YOUR TASK → Output only the lines below from the one containing "A: The volume/cation is 35.11 Å3." to the one containing "Crystal, Space group, Theory, Remark, Result", exactly as written, both ends kept.

Stored items from a collection →
________________

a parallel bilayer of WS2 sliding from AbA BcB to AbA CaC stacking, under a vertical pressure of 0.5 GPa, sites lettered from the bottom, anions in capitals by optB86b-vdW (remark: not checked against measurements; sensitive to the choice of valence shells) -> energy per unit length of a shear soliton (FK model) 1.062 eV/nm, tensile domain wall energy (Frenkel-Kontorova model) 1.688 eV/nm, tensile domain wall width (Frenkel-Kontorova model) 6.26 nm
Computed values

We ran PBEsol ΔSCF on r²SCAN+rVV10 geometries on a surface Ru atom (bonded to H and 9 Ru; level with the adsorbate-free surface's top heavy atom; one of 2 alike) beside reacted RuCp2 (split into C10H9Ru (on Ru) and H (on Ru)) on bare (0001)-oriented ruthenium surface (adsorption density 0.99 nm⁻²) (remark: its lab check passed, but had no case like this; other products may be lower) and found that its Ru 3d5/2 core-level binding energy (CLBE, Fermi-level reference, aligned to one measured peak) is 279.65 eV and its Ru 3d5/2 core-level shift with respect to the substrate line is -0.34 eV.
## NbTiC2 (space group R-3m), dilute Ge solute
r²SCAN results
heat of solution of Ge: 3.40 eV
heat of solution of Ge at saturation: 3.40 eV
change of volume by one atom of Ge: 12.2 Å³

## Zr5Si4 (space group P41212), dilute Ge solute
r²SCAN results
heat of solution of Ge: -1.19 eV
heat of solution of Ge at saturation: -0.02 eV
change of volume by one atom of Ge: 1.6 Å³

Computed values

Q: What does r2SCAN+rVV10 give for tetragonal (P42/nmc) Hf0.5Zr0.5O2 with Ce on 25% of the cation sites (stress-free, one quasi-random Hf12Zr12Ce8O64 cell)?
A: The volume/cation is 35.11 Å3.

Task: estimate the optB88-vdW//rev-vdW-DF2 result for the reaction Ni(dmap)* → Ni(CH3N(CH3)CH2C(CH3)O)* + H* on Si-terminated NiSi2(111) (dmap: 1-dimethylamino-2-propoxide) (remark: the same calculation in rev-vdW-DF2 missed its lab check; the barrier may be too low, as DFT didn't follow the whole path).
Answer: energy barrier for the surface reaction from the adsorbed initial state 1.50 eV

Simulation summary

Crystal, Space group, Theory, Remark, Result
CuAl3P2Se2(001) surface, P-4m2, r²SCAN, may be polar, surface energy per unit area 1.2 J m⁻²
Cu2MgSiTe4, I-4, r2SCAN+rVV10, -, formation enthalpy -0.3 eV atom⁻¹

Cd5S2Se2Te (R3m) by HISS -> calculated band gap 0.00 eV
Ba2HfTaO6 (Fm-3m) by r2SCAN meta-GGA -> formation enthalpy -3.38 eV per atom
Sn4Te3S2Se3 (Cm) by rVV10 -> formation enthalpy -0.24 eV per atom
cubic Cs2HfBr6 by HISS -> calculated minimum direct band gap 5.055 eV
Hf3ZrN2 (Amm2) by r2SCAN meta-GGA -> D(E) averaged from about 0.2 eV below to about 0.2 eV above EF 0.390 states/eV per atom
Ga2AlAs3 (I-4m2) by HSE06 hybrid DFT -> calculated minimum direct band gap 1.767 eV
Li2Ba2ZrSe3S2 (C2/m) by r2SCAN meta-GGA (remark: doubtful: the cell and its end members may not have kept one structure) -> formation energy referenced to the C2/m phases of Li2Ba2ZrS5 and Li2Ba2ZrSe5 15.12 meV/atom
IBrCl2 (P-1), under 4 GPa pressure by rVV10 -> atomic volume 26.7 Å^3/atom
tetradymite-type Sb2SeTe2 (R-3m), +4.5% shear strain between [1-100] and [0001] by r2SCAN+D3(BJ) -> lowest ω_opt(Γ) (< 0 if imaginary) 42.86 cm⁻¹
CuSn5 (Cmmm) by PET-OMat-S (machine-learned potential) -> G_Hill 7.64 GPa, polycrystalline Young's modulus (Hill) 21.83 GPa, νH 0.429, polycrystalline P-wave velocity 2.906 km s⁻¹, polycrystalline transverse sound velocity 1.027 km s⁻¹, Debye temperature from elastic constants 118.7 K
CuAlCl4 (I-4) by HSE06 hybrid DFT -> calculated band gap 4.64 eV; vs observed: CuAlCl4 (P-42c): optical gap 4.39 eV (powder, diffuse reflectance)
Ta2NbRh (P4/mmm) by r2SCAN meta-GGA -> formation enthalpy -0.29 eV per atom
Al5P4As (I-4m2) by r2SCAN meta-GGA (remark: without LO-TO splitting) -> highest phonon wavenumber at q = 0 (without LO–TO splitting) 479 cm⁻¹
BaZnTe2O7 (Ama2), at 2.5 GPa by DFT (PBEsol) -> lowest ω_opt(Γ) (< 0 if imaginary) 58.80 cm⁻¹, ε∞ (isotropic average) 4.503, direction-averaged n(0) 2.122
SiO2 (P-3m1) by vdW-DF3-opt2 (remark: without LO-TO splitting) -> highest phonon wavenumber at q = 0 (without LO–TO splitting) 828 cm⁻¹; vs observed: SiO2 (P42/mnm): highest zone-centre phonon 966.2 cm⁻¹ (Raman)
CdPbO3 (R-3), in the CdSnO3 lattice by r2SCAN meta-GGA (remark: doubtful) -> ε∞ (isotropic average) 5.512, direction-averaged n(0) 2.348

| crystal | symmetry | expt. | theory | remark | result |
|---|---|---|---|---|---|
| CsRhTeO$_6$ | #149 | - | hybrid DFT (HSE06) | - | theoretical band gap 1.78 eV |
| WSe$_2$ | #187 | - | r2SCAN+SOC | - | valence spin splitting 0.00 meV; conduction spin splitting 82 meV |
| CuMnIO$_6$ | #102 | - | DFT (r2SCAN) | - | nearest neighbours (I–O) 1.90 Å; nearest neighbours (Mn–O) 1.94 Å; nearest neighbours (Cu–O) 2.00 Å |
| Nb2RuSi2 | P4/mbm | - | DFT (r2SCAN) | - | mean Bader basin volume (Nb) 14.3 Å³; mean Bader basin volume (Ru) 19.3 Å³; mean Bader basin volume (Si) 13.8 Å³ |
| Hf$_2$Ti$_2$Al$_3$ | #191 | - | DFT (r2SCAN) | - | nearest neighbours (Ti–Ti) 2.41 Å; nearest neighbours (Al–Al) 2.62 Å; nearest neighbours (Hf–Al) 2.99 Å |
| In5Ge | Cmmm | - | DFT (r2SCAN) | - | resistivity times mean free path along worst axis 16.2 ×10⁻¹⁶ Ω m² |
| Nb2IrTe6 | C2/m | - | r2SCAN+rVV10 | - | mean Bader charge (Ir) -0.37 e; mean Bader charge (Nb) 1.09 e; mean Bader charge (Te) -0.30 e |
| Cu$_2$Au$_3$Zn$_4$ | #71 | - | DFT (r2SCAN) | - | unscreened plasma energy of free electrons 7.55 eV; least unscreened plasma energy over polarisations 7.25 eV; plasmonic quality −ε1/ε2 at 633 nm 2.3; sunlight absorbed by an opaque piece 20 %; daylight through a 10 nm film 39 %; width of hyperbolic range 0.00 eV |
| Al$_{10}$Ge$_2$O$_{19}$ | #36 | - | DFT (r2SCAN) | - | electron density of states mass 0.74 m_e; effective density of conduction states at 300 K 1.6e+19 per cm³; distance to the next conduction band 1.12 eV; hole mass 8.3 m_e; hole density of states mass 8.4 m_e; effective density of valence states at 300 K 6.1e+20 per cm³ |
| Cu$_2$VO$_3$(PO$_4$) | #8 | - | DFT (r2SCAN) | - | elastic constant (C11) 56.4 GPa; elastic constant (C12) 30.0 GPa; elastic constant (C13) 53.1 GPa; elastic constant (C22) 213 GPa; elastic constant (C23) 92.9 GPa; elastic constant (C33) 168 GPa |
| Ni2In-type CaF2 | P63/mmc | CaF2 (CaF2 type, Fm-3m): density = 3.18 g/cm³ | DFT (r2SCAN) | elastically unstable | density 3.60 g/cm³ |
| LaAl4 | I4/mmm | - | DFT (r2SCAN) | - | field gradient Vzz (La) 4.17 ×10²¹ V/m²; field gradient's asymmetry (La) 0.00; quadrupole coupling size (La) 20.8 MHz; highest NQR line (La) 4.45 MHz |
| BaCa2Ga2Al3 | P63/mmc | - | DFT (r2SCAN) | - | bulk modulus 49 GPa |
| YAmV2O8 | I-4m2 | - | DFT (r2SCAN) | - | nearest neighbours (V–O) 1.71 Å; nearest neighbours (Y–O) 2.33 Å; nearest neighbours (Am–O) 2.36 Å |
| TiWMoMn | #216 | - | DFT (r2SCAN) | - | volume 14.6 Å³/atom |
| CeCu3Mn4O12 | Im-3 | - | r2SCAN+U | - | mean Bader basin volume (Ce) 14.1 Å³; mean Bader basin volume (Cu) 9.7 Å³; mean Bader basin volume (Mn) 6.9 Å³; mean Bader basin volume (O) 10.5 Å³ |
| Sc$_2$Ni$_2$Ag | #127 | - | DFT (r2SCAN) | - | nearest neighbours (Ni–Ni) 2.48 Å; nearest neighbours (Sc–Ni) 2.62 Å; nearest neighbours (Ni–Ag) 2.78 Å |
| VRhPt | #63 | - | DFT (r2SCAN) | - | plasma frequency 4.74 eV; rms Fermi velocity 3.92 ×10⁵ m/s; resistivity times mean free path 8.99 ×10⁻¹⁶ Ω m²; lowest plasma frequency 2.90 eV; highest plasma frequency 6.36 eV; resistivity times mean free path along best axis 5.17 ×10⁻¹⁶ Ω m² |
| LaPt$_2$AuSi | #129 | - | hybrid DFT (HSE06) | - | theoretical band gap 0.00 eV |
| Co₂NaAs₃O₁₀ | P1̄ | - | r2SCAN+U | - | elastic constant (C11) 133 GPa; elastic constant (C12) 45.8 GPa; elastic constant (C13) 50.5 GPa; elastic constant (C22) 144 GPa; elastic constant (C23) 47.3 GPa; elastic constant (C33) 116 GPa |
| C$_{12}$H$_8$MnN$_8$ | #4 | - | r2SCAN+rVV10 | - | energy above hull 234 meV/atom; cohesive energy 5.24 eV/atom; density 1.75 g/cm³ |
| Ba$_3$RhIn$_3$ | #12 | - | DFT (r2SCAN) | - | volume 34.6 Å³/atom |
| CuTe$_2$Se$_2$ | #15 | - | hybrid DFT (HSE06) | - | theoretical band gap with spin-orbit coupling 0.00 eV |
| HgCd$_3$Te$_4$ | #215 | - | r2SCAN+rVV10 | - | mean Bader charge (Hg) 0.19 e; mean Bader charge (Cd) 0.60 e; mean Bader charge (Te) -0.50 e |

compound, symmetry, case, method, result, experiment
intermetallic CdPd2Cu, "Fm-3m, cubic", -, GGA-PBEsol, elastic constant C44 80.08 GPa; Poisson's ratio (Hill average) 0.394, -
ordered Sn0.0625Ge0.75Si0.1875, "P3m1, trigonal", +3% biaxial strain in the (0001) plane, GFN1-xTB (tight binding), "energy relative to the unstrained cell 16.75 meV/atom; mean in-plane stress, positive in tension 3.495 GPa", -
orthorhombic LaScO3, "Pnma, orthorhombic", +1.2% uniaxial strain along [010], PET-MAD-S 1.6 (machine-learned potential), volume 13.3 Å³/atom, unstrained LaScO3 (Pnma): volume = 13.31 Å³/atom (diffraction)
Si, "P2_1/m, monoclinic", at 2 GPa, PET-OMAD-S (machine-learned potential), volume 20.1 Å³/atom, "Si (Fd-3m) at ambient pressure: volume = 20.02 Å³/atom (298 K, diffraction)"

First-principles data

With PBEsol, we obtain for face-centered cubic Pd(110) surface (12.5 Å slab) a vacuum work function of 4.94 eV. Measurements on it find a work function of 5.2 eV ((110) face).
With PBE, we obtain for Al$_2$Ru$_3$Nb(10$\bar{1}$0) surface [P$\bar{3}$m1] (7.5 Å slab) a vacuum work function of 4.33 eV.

________________

EXERCISE RESPONSE →
A: The volume/cation is 35.11 Å3.

Task: estimate the optB88-vdW//rev-vdW-DF2 result for the reaction Ni(dmap)* → Ni(CH3N(CH3)CH2C(CH3)O)* + H* on Si-terminated NiSi2(111) (dmap: 1-dimethylamino-2-propoxide) (remark: the same calculation in rev-vdW-DF2 missed its lab check; the barrier may be too low, as DFT didn't follow the whole path).
Answer: energy barrier for the surface reaction from the adsorbed initial state 1.50 eV

Simulation summary

Crystal, Space group, Theory, Remark, Result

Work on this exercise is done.